While some industry watchers see a break up as a potentially good move for Palm-which has suffered from steeply declining revenues and hundreds of layoffs-others aren’t as quick to judge.
“We need more information about the specifics,” said Alex Slawsby, an analyst with market research firm IDC.
Slawsby said Palm’s statements are likely a way for the company to gauge opinion on the idea and see what the general reaction is from investors and Wall Street.
“I think it’s testing the waters,” he said. “They’ve yet to really make a public announcement.”
However, Slawsby said, the move “sounds like it has some very interesting possibilities.”
Palm, along with other PDA makers, has suffered through several months of extremely sluggish device sales. The company recently halved its revenue expectations for the coming quarter-as did Handspring Inc., the No. 2 PDA vendor and Palm’s chief rival. Both companies blame the economic slowdown, as well as inventory problems and aggressive pricing wars between the two companies.
Slawsby said breaking Palm up would free the operating system business from the sluggish manufacturing segment, which is dragging the company down. PDAs are quickly becoming a commodity, he said, and Palm will need to find a better source of revenue to continue growing.
But before Palm can do that, it must first shift its revenue mix from its device side, which accounts for the vast majority of Palm’s earnings, toward the operating system and software side. This is a move that Palm executives have said is an important part of Palm’s strategy.
But the software and operating platform business also faces challenges, analysts agree. Microsoft Corp.’s Pocket PC operating system-lead rival to Palm’s OS-has made significant headway in the area, and is considered more advanced than Palm’s offering.

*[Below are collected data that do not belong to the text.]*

Q: What does DFT-PBEsol give for an atomically thin sheet of WVSSe$_{3}$?
A: The average nearest-neighbor distance is 2.410 Å, the distance between the outermost atomic planes is 3.294 Å, the a-axis lattice constant is 3.244 Å, the lattice constant b is 5.618 Å and the average of the 6 shortest interatomic distances from the V site is 2.444 Å.

Q: What does DFT-PBE give for Ge$_{2}$CO$_{6}$ (space group C222) (in the Si$_{2}$CO$_{6}$ lattice)?
A: The average nearest-neighbor distance is 1.518 Å.

Q: What does DFT-PBEsol give for CsMoO$_{3}$ (space group Pm-3m) (in the CsMoF$_{3}$ lattice)?
A: The average nearest-neighbor distance is 2.318 Å and the average of the 2 shortest interatomic distances from the O site is 2.140 Å.

Q: What does DFT-r2SCAN give for AgIn (space group C2/m) (-3.6% biaxial strain in (001), no Poisson relaxation)?
A: The average nearest-neighbor distance is 2.828 Å, the minimum distance from Ag to its nearest neighbors is 2.828 Å and the longest Ag–X distance (X = first-shell neighbor) is 3.436 Å.

Task: estimate the DFT-PBE result for SrI2 (space group Pnma) (+1.5% uniaxial strain along [100], other dimensions held).
Answer: average nearest-neighbor distance 3.357 Å, minimum distance from Sr to its nearest neighbors 3.332 Å and longest Sr–X distance (X = first-shell neighbor) 3.568 Å

Q: What does DFT-PBE give for ordered Ga$_{0.625}$Al$_{0.375}$N (space group Cm) (+2.4% biaxial strain in (001), no Poisson relaxation)?
A: The average nearest-neighbor distance is 1.951 Å, the minimum distance from N to its nearest neighbors is 1.920 Å and the longest N–X distance (X = first-shell neighbor) is 2.016 Å.

Q: What does DFT-PBEsol give for Nb$_{6}$WC$_{2}$N$_{5}$ (space group P3m1) (+1.5% biaxial strain in (0001), no Poisson relaxation)?
A: The average nearest-neighbor distance is 2.215 Å, the minimum distance from Nb to its nearest neighbors is 2.208 Å and the longest Nb–X distance (X = first-shell neighbor) is 2.321 Å.

Task: estimate the DFT-PBEsol result for Co$_{2}$PtNi$_{2}$ (space group R3m) (+2.4% biaxial strain in (0001), no Poisson relaxation).
Answer: average nearest-neighbor distance 2.489 Å, minimum distance from Pt to its nearest neighbors 2.624 Å and longest Pt–X distance (X = first-shell neighbor) 2.674 Å

Task: estimate the DFT-PBEsol result for zirconium(IV) oxide (space group Ccce) (in the TiO$_{2}$ lattice).
Answer: average nearest-neighbor distance 1.993 Å and average of the 6 shortest interatomic distances from the Zr site 2.112 Å

Task: estimate the DFT-PBEsol result for FeCo$_{3}$PtNi$_{3}$ (space group P-4m2) (uniaxially strained by +1.6% along [001], zero transverse strain).
Answer: average nearest-neighbor distance 2.488 Å, minimum distance from Pt to its nearest neighbors 2.527 Å and longest Pt–X distance (X = first-shell neighbor) 2.559 Å

Task: estimate the DFT-PBE result for wurtzite gallium monophosphide (under +3.6% shear between [11-20] and [0001]).
Answer: average nearest-neighbor distance 2.372 Å, minimum distance from P to its nearest neighbors 2.372 Å and longest P–X distance (X = first-shell neighbor) 2.392 Å

Task: estimate the DFT-PBE result for olivine lithium iron(II) phosphate (+1.6% biaxial strain in (100), no Poisson relaxation) (remark: not the ground state).
Answer: average nearest-neighbor distance 1.717 Å, minimum distance from Fe to its nearest neighbors 2.086 Å and longest Fe–X distance (X = first-shell neighbor) 2.302 Å

Task: estimate the DFT-PBEsol result for beta-disodium disulfide (+1% biaxial strain in (0001), no Poisson relaxation).
Answer: average nearest-neighbor distance 2.524 Å, minimum distance from Na to its nearest neighbors 2.813 Å and longest Na–X distance (X = first-shell neighbor) 2.966 Å

Task: estimate the DFT-PBEsol result for a sheet of NiO8I2.
Answer: average nearest-neighbor distance 1.818 Å, distance between the outermost atomic planes 7.127 Å, a-axis lattice constant 5.108 Å and average of the 4 shortest interatomic distances from the I site 1.812 Å

Q: What does DFT-PBEsol give for Pb$_{4}$SnSe$_{5}$ (space group I4/mmm) (+1.6% biaxial strain in (001), no Poisson relaxation)?
A: The average nearest-neighbor distance is 3.017 Å, the minimum distance from Se to its nearest neighbors is 2.978 Å and the longest Se–X distance (X = first-shell neighbor) is 3.084 Å.

Q: What does DFT-r2SCAN give for ordered GeSe$_{0.5}$Te$_{0.5}$ (space group Cm) (under +1.2% shear between [100] and [010])?
A: The average nearest-neighbor distance is 2.662 Å, the minimum distance from Se to its nearest neighbors is 2.609 Å and the longest Se–X distance (X = first-shell neighbor) is 3.253 Å.

Task: estimate the DFT-PBEsol result for Pd$_{3}$Au$_{3}$Sn$_{2}$ (space group Amm2) (in the Co$_{3}$Au$_{3}$Sn$_{2}$ lattice).
Answer: average nearest-neighbor distance 2.646 Å and average distance from the Pd site to its first coordination shell 2.736 Å

Task: estimate the DFT-PBE result for a sheet of MgMnCl4.
Answer: average nearest-neighbor distance 2.529 Å, distance between the outermost atomic planes 2.772 Å, a-axis lattice constant 3.684 Å, lattice constant b 6.378 Å and average of the 6 shortest interatomic distances from the Mn site 2.546 Å

Q: What does DFT-PBE give for orthorhombic zinc germanium dinitride (space group Pna2$_{1}$) (+2.4% biaxial strain in (010), no Poisson relaxation)?
A: The average nearest-neighbor distance is 1.943 Å, the minimum distance from N to its nearest neighbors is 1.893 Å and the longest N–X distance (X = first-shell neighbor) is 2.118 Å.

Task: estimate the DFT-PBE result for HfTa$_{2}$Si$_{6}$ (space group C222) (+2.4% biaxial strain in (010), no Poisson relaxation).
Answer: average nearest-neighbor distance 2.641 Å, minimum distance from Si to its nearest neighbors 2.612 Å and longest Si–X distance (X = first-shell neighbor) 3.433 Å

Task: estimate the DFT-PBEsol result for HfZr2Ti2N5 (space group R-3m) (+2% uniaxial strain along [0001], other dimensions held).
Answer: average nearest-neighbor distance 2.198 Å, minimum distance from N to its nearest neighbors 2.151 Å and longest N–X distance (X = first-shell neighbor) 2.297 Å

Q: What does DFT-PBE give for Ge$_{4}$PbC$_{3}$ (space group P3m1) (in the Ge$_{4}$SnC$_{3}$ lattice)?
A: The average nearest-neighbor distance is 1.985 Å and the average of the 3 shortest interatomic distances from the Pb site is 2.240 Å.

Q: What does DFT-PBEsol give for an atomically thin sheet of MoSeTe?
A: The average nearest-neighbor distance is 2.583 Å, the distance between the outermost atomic planes is 3.469 Å, the a-axis lattice constant is 3.375 Å and the average of the 6 shortest interatomic distances from the Mo site is 2.610 Å.

Q: What does DFT-r2SCAN give for BaSe (space group Fm-3m) (on the lattice of BaS)?
A: The average nearest-neighbor distance is 3.226 Å and the average of the 6 shortest interatomic distances from the Se site is 3.226 Å.

Task: estimate the DFT-PBEsol result for ordered Sn$_{0.25}$Si$_{0.75}$ (space group R3m) (in the GeSi$_{3}$ lattice).
Answer: average nearest-neighbor distance 2.319 Å and average of the 4 shortest interatomic distances from the Sn site 2.450 Å

Task: estimate the DFT-PBE result for NbV$_{3}$O$_{8}$ (space group Cmmm) (under +2.25% shear between [001] and [100]).
Answer: average nearest-neighbor distance 1.948 Å, minimum distance from V to its nearest neighbors 1.912 Å and longest V–X distance (X = first-shell neighbor) 2.010 Å

Task: estimate the DFT-PBE result for Al$_{7}$InN$_{4}$P$_{4}$ (space group Cm) (+3% biaxial strain in (010), no Poisson relaxation).
Answer: average nearest-neighbor distance 2.092 Å, minimum distance from P to its nearest neighbors 2.355 Å and longest P–X distance (X = first-shell neighbor) 2.468 Å

Q: What does DFT-PBEsol give for In$_{3}$AlN$_{2}$P$_{2}$ (space group P3m1) (in the Ga$_{3}$AlN$_{2}$P$_{2}$ lattice)?
A: The average nearest-neighbor distance is 2.095 Å and the average distance from the In site to its first coordination shell is 2.065 Å.

Task: estimate the DFT-PBEsol result for Mg2PtAg (space group P4/mmm) (+1.8% shear strain between [100] and [001]).
Answer: average nearest-neighbor distance 2.740 Å, minimum distance from Mg to its nearest neighbors 2.700 Å and longest Mg–X distance (X = first-shell neighbor) 3.275 Å

Q: What does DFT-PBE give for dysprosium oxide telluride (space group I4/mmm) (in the Ce$_{2}$O$_{2}$Te lattice)?
A: The average nearest-neighbor distance is 2.543 Å and the average of the 4 shortest interatomic distances from the Dy site is 2.282 Å.

Task: estimate the DFT-PBEsol result for trigonal ZrWTaC3 (space group P3m1) (in the unit cell of TiWTaC3).
Answer: average nearest-neighbor distance 2.162 Å and average of the 6 shortest interatomic distances from the Zr site 2.239 Å

Q: What does DFT-PBE give for Cs2PbSnCl6 (space group P4/mmm) (on the lattice of Cs2PbSnBr6)?
A: The average nearest-neighbor distance is 3.198 Å and the average of the 2 shortest interatomic distances from the Cl site is 2.981 Å.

In addition, Microsoft’s OS is thought to be more attractive to the lucrative business market, whereas Palm is targeted more to the consumer market.
While breaking the platform business from the device side might be a good move for Palm in the future, many industry watchers agree the company also needs to improve its situation today. Palm, which was once a Wall Street favorite with stock prices near $100 per share, has watched its stock fall to an all-time low of less than $5 per share. Production mishaps and pricing wars, along with a dragging economy, have stymied the company’s growth-sparking rumors that the company was ripe for takeover.
However, according to printed reports, Palm’s Chief Executive Officer Carl Yankowski said last week that no buyers had yet approached the company and that it was not in danger of running out of cash. PDA market watchers are eagerly awaiting Palm’s quarterly earnings report for more detailed information.